Some unions, notably the Service Employees, with their Fight for a Fair Economy campaign, and National Nurses United, with their Main Street Contract with America, have made changing the national economic debate a major thrust of their activity. But outside the Wisconsin uprising, none of labor’s efforts have pricked the national consciousness in the same way as Occupy Wall Street.

“This has really struck a nerve way up the spinal cord,” said Jason Chambers, a 10-year ironworker who’s been camping out in Dewey Square since the start of Occupy Boston. “People are just fed up that there’s no accountability for these banks that got bailed out. Meanwhile our rights are under attack across the country.”

Although participating in the occupy movement has been an adjustment for labor activists unaccustomed to the lack of formal demands or clearly identified leaders, for others it’s opened up new horizons. “This is the first time I’ve seen real democracy in my lifetime, at the general assembly at Occupy Boston,” Chambers said.

This third-generation ironworker, die-hard Bruins fan, and self-described regular guy says the “occupy” phenomenon has had a profound impact on him and his co-workers. “My vote counts and my voice is heard. To be able to contribute to it is amazing.”


With Occupy Wall Street’s meteoric rise has come pressure to clarify who’s in charge and what protesters want. But rather than pressing occupiers to move beyond the rallying cry “We are the 99%,” unions should treat the movement as a strategic ally—a megaphone and a magnifying glass for labor’s ongoing battles over everything from public sector layoffs to preserving defined-benefit pensions.

Together it’s a powerful one-two punch, with Occupy Wall Street crystallizing the big-picture problems of our upside-down economy and labor providing potent examples of corporate excess—like Sotheby’s—and clear targets for a movement ready to take to the streets.

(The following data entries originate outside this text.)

Simulation summary

- ZnTe in F-43m, coherent twin boundary on (111), a rotation twin, with 2×10²⁰ free electrons per cm³: r2SCAN expansion normal to the fault 0.008 Å
- wurtzite-type AlN with calcium substituted on 12.5% and silicon on 12.5% of the cation sites, stress-free, one quasi-random Al36Ca6Si6N48 cell, uniform polarization reversal through the layered hexagonal structure: r2SCAN (remark: not checked against measurements) switching barrier 284.0 meV per formula unit, energy of the reversed state relative to the start, with the dopants left in place -6.8 meV per formula unit, spontaneous polarization (half the charge switched along c) 129.5 μC/cm²
- monoclinic (P21/c) Hf0.5Zr0.5O2 with La on 6.25% of the cation sites, Ce on 3.12% of the cation sites and compensating vacancies on 1.56% of the O sites, stress-free, one quasi-random Zr15Hf14La2CeO63 cell: r²SCAN+rVV10 mean Bader charge of La 2.14 e, mean Bader charge of Hf 2.72 e, mean Bader charge of Zr 2.68 e, mean Bader charge of Ce 2.39 e, mean Bader charge of O -1.35 e
- SiH₄* → SiH₃* + H* on Ru(101̄5): r²SCAN+rVV10//rev-vdW-DF2 (remark: the same calculation in rev-vdW-DF2 missed its lab check; it probably has a faster way to split; no saddle, as the path falls straight to the products; a reactant or product has no intact minimum) energy of the proposed path's top relative to the gas-phase reactant -3.19 eV
- wurtzite GaN in P63mc, vacancy of Ga next to interstitial F, charge +1, spin 3/2, about C3v symmetry, nucleus: Ga with 4 N at 1.92 to 1.94 Å, 1.92 Å from the atom with the most spin, mean of 6 alike: r²SCAN on HSE06 geometries (remark: a state with opposed spins is lower; the ground state is unsure) quadrupole coupling eQVzz/h of ⁶⁹Ga 9.35 MHz, net spin on the atom (in its Voronoi cell) -0.007 electrons
- CNH* → CN* + H* on Mo(321): rev-vdW-DF2 (remark: this method missed its lab check) activation barrier from the adsorbed reactant 1.01 eV
- W substituting for Al at the Σ3 (112)[11̄0] symmetric tilt grain boundary in CsCl-type NiAl, 1.24 solute atoms per nm²: LAK + Landauer transport (remark: the same calculation in r2SCAN missed its lab check on pure metals' clean boundaries; may not be converged) specific resistance added to the clean boundary's 0.274 fΩ m², specific resistance 0.580 fΩ m², mean electron reflection probability 37.8 %, Landauer conductance per area 0.6506 ×10¹⁵ S/m²
- decomposition of gaseous TiF₄(PH₃)⁻ (loosely associated fragments) into neutral TiF₃(PH₃) and the F⁻ anion: ωB97M-V//ωB97X-D3(BJ) (remark: not checked against measurements) dissociation energy at 0 K 3.74 eV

DFT results

Au (Fm-3m), migration of a substitutional Ge impurity atom into a neighboring V_Au, jump distance 2.92 Å, fractional displacement (0, 0.5, 0.5)
functional: RPBE + a wind-force scattering model
remark: the same calculation in r2SCAN missed its lab check
electron-wind coefficient K, the wind's effective charge times the resistivity (negative if pushed along the electron flow) (current along the jump): -404 μΩ cm

Ru (P63/mmc), jump of one solute In atom into a neighboring Ru vacancy, 2.64 Å jump with fractional vector 0.33, 0.67, 0.5
functional: LAK + a wind-force scattering model
remark: the same calculation in r2SCAN missed its lab check; its sign is often wrong in transition metals
electron-wind coefficient K, the wind's effective charge times the resistivity (negative if pushed along the electron flow) (current along the jump): 71 μΩ cm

In2PAs (space group P-4m2), +3% biaxial strain in the (001) plane / PBE / volume per atom 28.7 Å³ per atom
4H-GaSe, +1% uniaxial deformation along [11-20] / r²SCAN+D3(BJ) / volume per atom 24.6 Å³ per atom [observed: unstrained GaSe (P63mc): volume 24.41 Å³/atom (diffraction)]
Sc2Mo4Al3C3 (space group Cmcm, orthorhombic) / SevenNet-0 (machine-learned potential) / volume per atom 14.4 Å³ per atom
Si2P2O (space group I4/mmm, tetragonal) / PBE / volume per atom 19.4 Å³ per atom
GdLaRu4Si4 (space group Cmmm), +0.5% biaxial strain in the (010) plane / MACE-MPA-0 (machine-learned potential) / volume per atom 17.6 Å³ per atom
rutile ZnF2 / PBEsol / volume per atom 11.6 Å³ per atom [observed: volume 11.55 Å³/atom (diffraction)]
ZnIn6SiN8 (space group P3m1, trigonal) / PBE+D3(BJ) / volume per atom 14.3 Å³ per atom
AlCu (space group P-6m2, hexagonal), +2.4% equibiaxial strain in (0001) / PBEsol+D3(BJ)-ATM / volume per atom 13.2 Å³ per atom [observed: unstrained AlCu (C2/m): volume 14.03 Å³/atom (diffraction)]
r²SCAN gives monoclinic Bi<sub>3</sub>Sb<sub>2</sub>Se (C2/m, #12) an elastic-constant Debye temperature T<sub>D</sub> of 147.8 K.
PBEsol+DMFT predicts that a (110) film of FeCoZn (about 10 Å thick) has a calculated band gap E<sub>g</sub> of 0.00 eV.
GGA-PBEsol predicts that triclinic Sc<sub>2</sub>Cu<sub>2</sub>Hf<sub>2</sub>AsS<sub>7</sub> (P1, #1) (close pair) (remark: doubtful) has a defect–defect interaction energy (negative if attractive) of -0.827 eV.
PBEsol+SOC predicts that cubic Rb<sub>2</sub>CoF<sub>6</sub> (Fm-3m, #225) has a magnetic moment per atom of 0.11 μB/atom.
LDA gives a Zn<sub>Cd</sub> center (next to 3 S and 3 Se) in monoclinic PbCd<sub>4</sub>S<sub>3</sub>Se<sub>2</sub> (C2/m, #12) (1 in 12) a calculated largest spacing between adjacent energy levels near the Fermi level of 0.304 eV and a calculated HOMO-LUMO gap of 0.304 eV.
r²SCAN gives a trigonal Ag<sub>2</sub>AuIn(11-20) slab (P3m1, #156) (6.0 Å film) a surface energy per unit area of 0.63 J m⁻².
LDA gives monoclinic Ag<sub>2</sub>AlGaTe<sub>4</sub> (Pc, #7) a calculated band gap E<sub>g</sub> of 0.00 eV.
GGA-PBEsol predicts that a La<sub>Ca</sub> center (next to 3 Ag, 6 P and 3 Zn) in trigonal Ca<sub>3</sub>Ag<sub>2</sub>Zn<sub>2</sub>P<sub>4</sub> (P-3m1, #164) (1 in 9) has a substitution energy E<sub>sub</sub> of -0.15 eV.
GGA-PBEsol predicts that an Ag<sub>Cu</sub> center in monoclinic RuNi<sub>2</sub>Cu (Cm, #8) (1 in 9) has a mean density of states in a window of roughly ±0.4 eV centred on E<sub>F</sub> of 1.369 states/eV per atom, a spin polarisation near the Fermi level of -14.44 % and a maximum local spin moment of 0.378 Bohr magnetons.
LDA predicts that Fe substituting for Cr in HfCrN (P4/nmm) (1 in 8) (remark: doubtful: it includes the strain energy of another functional's geometry) has a substitution energy E<sub>sub</sub> of 1.07 eV.
GGA-PBEsol gives CaY2Ru (P4/mmm) (remark: without LO-TO splitting) a maximum zone-center phonon frequency (no LO-TO splitting) of 192 1/cm.
LDA predicts that the (110) surface of ZrNbMn2 (Fm-3m) (8.7 Å film) has a mean density of states in a window of roughly ±0.2 eV centred on E<sub>F</sub> of 1.374 states/eV per atom and a spin polarisation near the Fermi level of -27.70 %.
GGA-PBEsol predicts that monoclinic Ba<sub>2</sub>CP<sub>2</sub>Br<sub>2</sub> (C2/m, #12) has an average volume per atom of 31.8 Å³/atom.
AM05 gives a hexagonal La<sub>3</sub>Pt<sub>2</sub>In<sub>3</sub>(10-10) slab (P-62m, #189) (13.5 Å film) a mean density of states in a window of roughly ±0.2 eV centred on E<sub>F</sub> of 0.688 states/eV per atom.
N12 gives a Si<sub>Ga</sub> center (site 1 of 3) in monoclinic Ca<sub>3</sub>Ga<sub>5</sub> (P2<sub>1</sub>/m, #11) (1 in 20) a mean density of states in a window of roughly ±0.4 eV centred on E<sub>F</sub> of 0.377 states/eV per atom.
HSE gives a tetragonal Ta<sub>4</sub>IrCo(101) slab (P4/mcc, #124) (9.8 Å film) (remark: doubtful: it includes the strain energy of another functional's geometry) a surface energy per unit area of 2.87 J m⁻².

It’s a combination that has worked well in previous challenges to the long winter of corporate rule, from local living wage fights and campus-worker struggles to flashpoints that brought labor together with new allies, such as the global justice movement that emerged from 1999’s “Battle in Seattle.”


These actions are starting to unwind the conventional wisdom that there is no alternative to budget cuts and unemployment, by taking aim directly at the 1 percent who’ve gotten filthy rich by squeezing the rest of us.

Thanks to the occupy movement, new flying squads are springing up every day ready to join the fight. Occupiers are planning creative disruptions, whether it’s a pie in the face at a bankers convention or a glitter bomb during a corporate cocktail party. More than a thousand have been arrested in New York alone since the protest began.

More arrests will surely follow if protesters and their labor allies continue to disrupt business as usual, and especially if they move from symbolic civil disobedience to shut-it-down confrontations. Those can be powerful, as shown this fall by mobile picketers at Verizon and by longshore workers in Washington state who blocked trains from delivering grain to scabs in a port.

But the most important lessons union activists should soak up from time spent shoulder to shoulder with the occupiers are their audacity and their commitment to direct democracy.

After a generation of defeats, union leaders instinctively head for what’s “politically possible.” The occupiers have turned that conventional wisdom on its head, focusing not on what we can win this minute but on what we deserve.

The ground is fertile for a new common sense, and the seeds are just hitting soil.